Who do you think should be on the steering committee? Who are some good candidates for women’s commissioner?
There are too many great options to choose. I think women who have experience playing or coaching in the AUDL or women who are owners of teams would be great choices. Perhaps someone from the Eurostars leadership or one of the existing women's teams as well. It would also be beneficial to have voices from outside the league's circles. Either way, I encourage everyone who is passionate about this effort to get involved at some level and shape the future you want.
What steps do you want to see taken and reported by this steering committee in 2019?

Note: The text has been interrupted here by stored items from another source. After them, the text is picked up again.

Calculated properties

DFT (LDA) run on lithium metagermanate (Li₂GeO₃) (No. 36) finished: lattice parameter a = 9.446 Å, cell parameter along the b axis = 5.361 Å, c = 4.783 Å; vs experiment: a = 9.634, b = 5.481, c = 4.843 Å (diffraction, on the paper's own axes)
PBE0 run on inverse spinel NiFe2O4 (Imma) finished: G_iso = 79.2 GPa, polycrystalline elastic modulus E = 210 GPa, isotropic Poisson's ratio = 0.326; vs experiment: NiFe2O4 (Fd-3m): shear modulus = 73.4 GPa (polycrystal, 298 K), Young's modulus = 180 GPa, Poisson's ratio = 0.327 (polycrystal, 298 K)
r2SCAN0 run on CuAl2-type diiron boride finished: magnetic moment per atom = 1.94 μB/atom; vs experiment: saturation moment per atom = 1.27 μB (extrapolated to 0 K)
r2SCAN0 run on beta-thorium disilicide finished: lattice parameter a = 4.104 Å, c = 4.165 Å; vs experiment: a = 4.136, c = 4.126 Å (X-ray diffraction)
MS2 run on cubic perovskite thallium manganese chloride finished: elastic stiffness constant C33 = 69.0 GPa, elastic stiffness constant C44 = 17.3 GPa, elastic stiffness constant C66 = 17.3 GPa
revTPSS run on K₂CeP₂O₈ (No. 141) finished: formation energy per atom = -2.59 eV atom⁻¹
r2SCAN+rVV10 run on Nb₂Mn₄O₉ (No. 165) finished: calculated direct band gap = 1.91 eV
DD-RSH-CAM with spin-orbit coupling run on bismuth selenoiodide (BiSeI) (No. 62), geometry: r2SCAN-rVV10 finished: calculated bandgap energy = 1.61 eV; vs experiment: band gap = 1.29 eV (powder, diffuse reflectance)
vdW-DF3-opt2 run on L12 PtFe₃ (No. 221) finished: spin contribution to the Fe magnetic moment = 2.69 μ_B, spin contribution to the Pt magnetic moment = 0.39 μ_B; vs experiment: ordered moment = 2.7 μB (Cu3Au type, for Fe, 4.2 K, atomically ordered), ordered moment = 0.5 μB (Cu3Au type, for Pt, 4.2 K, atomically ordered)
G0W0@r2SCAN run on LaSbS2Br2 (P21/c), on the r2SCAN+rVV10 structure finished: calculated direct band gap = 3.58 eV
hybrid DFT (HSE06) run on TiCl4 (P21/c) (remark: it relaxed far from the starting structure) finished: formation energy per atom = -1.74 eV atom⁻¹
vdW-DF-cx run on rock-salt calcium oxide (No. 225) finished: cell volume per atom = 13.6 Å³ per atom; vs experiment: volume = 13.92 Å³/atom (298 K, diffraction)
vdW-DF2 run on Fe₂BP₃O₁₂ (No. 176) finished: cell volume per atom = 12.2 Å³ per atom; vs experiment: volume = 11.49 Å³/atom (293 K, diffraction)
B3LYP run on C40 chromium disilicide finished: calculated direct band gap = 1.92 eV; vs experiment: smallest direct gap = 0.67 eV (optical absorption)
OFR2 run on rutile magnesium fluoride (No. 136) finished: bulk modulus = 105 GPa; vs experiment: bulk modulus = 101.5 GPa (rutile, single crystal, 293 K, adiabatic, Hill average from single-crystal constants, ultrasonic pulse)
BEEF-vdW run on L21 InMnNi₂ finished: lattice parameter a = 6.113 Å; vs experiment: a = 6.071 Å (X-ray diffraction)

{"compound": "Al₄CS₂O₂", "space_group": "Cmc2₁, no. 36", "method": "DFT-PBEsol", "remark": "doubtful: the cell and its end members may not have kept one structure", "energy of mixing ΔE_mix (reference states: Al₄CO₄ and Al₄CS₄, both in space group Cmc21) [meV atom⁻¹]": 108.7}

Computed values

## tetragonal Sc2Cu2Ba3O5Se2 (I4/mmm)
r2SCAN+rVV10 results
computed least direct gap: 1.93 eV
experimental value: band gap 3.09 eV (powder, diffuse reflectance)

## GeCl4 (I-43m)
r2SCAN+D4 results
computed least direct gap: 4.81 eV

## cubic ThO2 (Fm-3m)
HSE06 results
computed least direct gap: 6.23 eV
density: 10.09 g/cm³
energy above competing phases: -356 meV/atom
experimental value: band gap 5.4 eV (fluorite (cubic), single crystal, spectroscopic ellipsometry), density 10 g/cm³ (face-centred cubic)

## orthorhombic SnSc2F8 (Cmc21)
HSE06 results
computed least direct gap: 4.31 eV

## tetragonal Sn2KBr5 (I4/mcm)
HSE06 results
computed least direct gap: 3.15 eV

## tetragonal Ga2MgS4 (I-4)
HSE06 results
computed least direct gap: 3.84 eV

## monoclinic LuNa3Cl6 (P21/c)
HSE06 results
computed least direct gap: 6.59 eV
density: 3.00 g/cm³
energy above competing phases: 10 meV/atom

## dolomite-type MgCdC2O6 (R-3)
HSE06 results
computed least direct gap: 6.50 eV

When the (100) surface of tetragonal CeRuSi3 in I4mm, no. 107 (8.3-Å-thick slab) is calculated with HSE06, the electron work function is 4.2 eV.
When Pd replacing Pt in hexagonal Pt3In2 in P63/mmc, no. 194 (1 out of 24) is calculated with PET-OMat-S (machine-learned potential), the substitutional energy is -0.1 eV.
We ran r2SCAN+D3(BJ) on a neutral S-on-Cl antisite defect in monoclinic AlSCl in P21/m, no. 11 (supercell size: 48 atoms, reference: pure elements) and found that its ΔE_f is 2.8 eV.
We ran TM on Os replacing Fe in tetragonal FePd5Au2 in I4/mmm, no. 139 (1 out of 4) (remark: doubtful: it includes the strain energy of another functional's geometry) and found that its substitutional energy is 1.8 eV.
When a sheet of Hf2Se3Te in Pm (2 layers) is calculated with rVV10, the electron affinity (EA) is 5.0 eV.
We ran r2SCAN on Ta replacing Re in cubic Ba2CoReO6 in Fm-3m, no. 225 (1 out of 4) (remark: not the ground state) and found that its total spin magnetic moment of the cell is 10 Bohr magnetons and its largest on-site spin moment is 2.596 Bohr magnetons.
When a (110) slab of Ca2YZn3 (thickness: approx. 8 Å) is calculated with PBEsol, the calculated band gap is 0.0 eV.
When hexagonal Ti4CuGaN2 in P-6m2, no. 187 is calculated with PET-OMat-S (machine-learned potential), the atomic volume is 13 Å³ per atom.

Formula & Symmetry & Theory & Remark & Result \\
\hline
Cr$_{3}$Rb$_{3}$S$_{4}$Se$_{2}$ & P1 & MS-B86bl & doubtful & hole mass (harmonic mean over directions) 4.012 m_e \\
Lu$_{4}$O$_{4}$S$_{3}$ & Amm2 & optB88-vdW & - & hole mass (harmonic mean over directions) 0.794 m_e \\
BaIn$_{2}$O$_{4}$ & P2$_{1}$/m & AK13 & doubtful & hole mass (harmonic mean over directions) 1.758 m_e \\
InGaBAs3 & Cm & r2SCAN+rVV10 & - & hole mass (harmonic mean over directions) 0.105 m_e \\
ordered In$_{0.5}$Ga$_{0.5}$I$_{3}$ & C2 & r2SCAN+D3(BJ) & - & hole mass (harmonic mean over directions) 1.085 m_e \\
ordered ScOBr$_{0.5}$I$_{0.5}$ & P4mm & rev-vdW-DF2 & - & hole mass (harmonic mean over directions) 0.579 m_e; shear modulus (Hill average) 23.12 GPa; Young's modulus (Hill average) 58.48 GPa; elastic constant C11 161.1 GPa; elastic constant C12 38.27 GPa; elastic constant C13 11.26 GPa \\
YAuSTe & R-3m & BEEF-vdW & - & hole mass (harmonic mean over directions) 0.692 m_e \\
Br$_{6}$KSn$_{2}$Tl & R3 & vdW-DF-cx & doubtful: it relaxed to a cell whose proportions differ from the given one's by over 8% & hole mass (harmonic mean over directions) 0.390 m_e; shear modulus (Hill average) 2.71 GPa; Young's modulus (Hill average) 7.74 GPa; highest zone-centre vibration of the computed cell 154.6 cm⁻¹; energy of mixing from TlSnBr3 and KSnBr3 in the R3c structure 0.368 meV/atom; Poisson's ratio (Hill average) 0.426 \\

Calculated properties

## alpha-magnesium sulphate, uniaxial [010] strain of -0.75%
PBE0@PBE results
calculated energy gap: 8.72 eV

Simulation summary

HSE06 gives AgCu₃O₄ [P2/m] a computed smallest direct band-gap energy Eg,dir of 1.62 eV, a ρ of 6.42 g/cc and a ΔE vs. competing phases of 48 meV atom⁻¹.

HSE06 predicts that Sr₁₀Ca₂Ga₄Al₁₀O₃₂Te [I4̄] has a computed smallest direct band-gap energy Eg,dir of 2.49 eV and a computed band gap in the presence of spin-orbit coupling of 2.29 eV.

HSE06 predicts that AsS₃ [R3̄c] has a computed smallest direct band-gap energy Eg,dir of 3.18 eV.

HSE06 gives Ba₅Ir₂O₁₂ [R3̄m] a computed smallest direct band-gap energy Eg,dir of 1.10 eV.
AlInSb2 [R3m], (0001) plane strained biaxially by +0.75% by MACE-MPA-0 (machine-learned potential) → lowest zone-center optical phonon frequency (negative if imaginary) 40.70 1/cm
As2K2Pb [Ibam] by HSE06@PBE → calculated lowest direct bandgap 0.998 eV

Computed values

r2SCAN gives Be2CrTe3 (P42/mmc) a formation energy of -0.37 eV per atom.

HSE06 predicts that orthorhombic boron oxide (B2O3) (Fdd2, orthorhombic) has a formation energy of -2.46 eV per atom. Experiment gives B2O3 (phase not stated) a formation enthalpy of -1273.5 kJ/mol (298.15 K).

There is so much to be decided but at this point, yet it’s all about the money. Perhaps the first targets to own an ultimate team should be people who already own an ultimate team. Current ownership groups could be presented with a business plan for buying a sister team in their city illustrating the advantages. I also would like to see the AUDL provide the same resources in search of new ownership groups and sponsors. It’s possible that a women’s league could attract new and different groups and businesses. While this is happening, the league could host a women’s championship weekend this year. Even if there aren’t as many women’s teams or specific divisions, I think just crowning a champion would be a significant first step.
What would success in 2020 look like for an AUDL women's league?
We may not (probably should not) start a league with as many women’s teams as current open teams that exist. It could start the way the AUDL started, with fewer teams and divisions and then grow over time. Here are some things I would look for:
- The same caliber of production and equal promotion of a women's game of the week broadcast.
- If the seasons run in parallel, alternating or back-to-back scheduling of the weekly broadcasts with the open game.
- Equal marketing and social media exposure of film & clips of women’s games and athletes.
- Inclusion in championship & allstar weekends.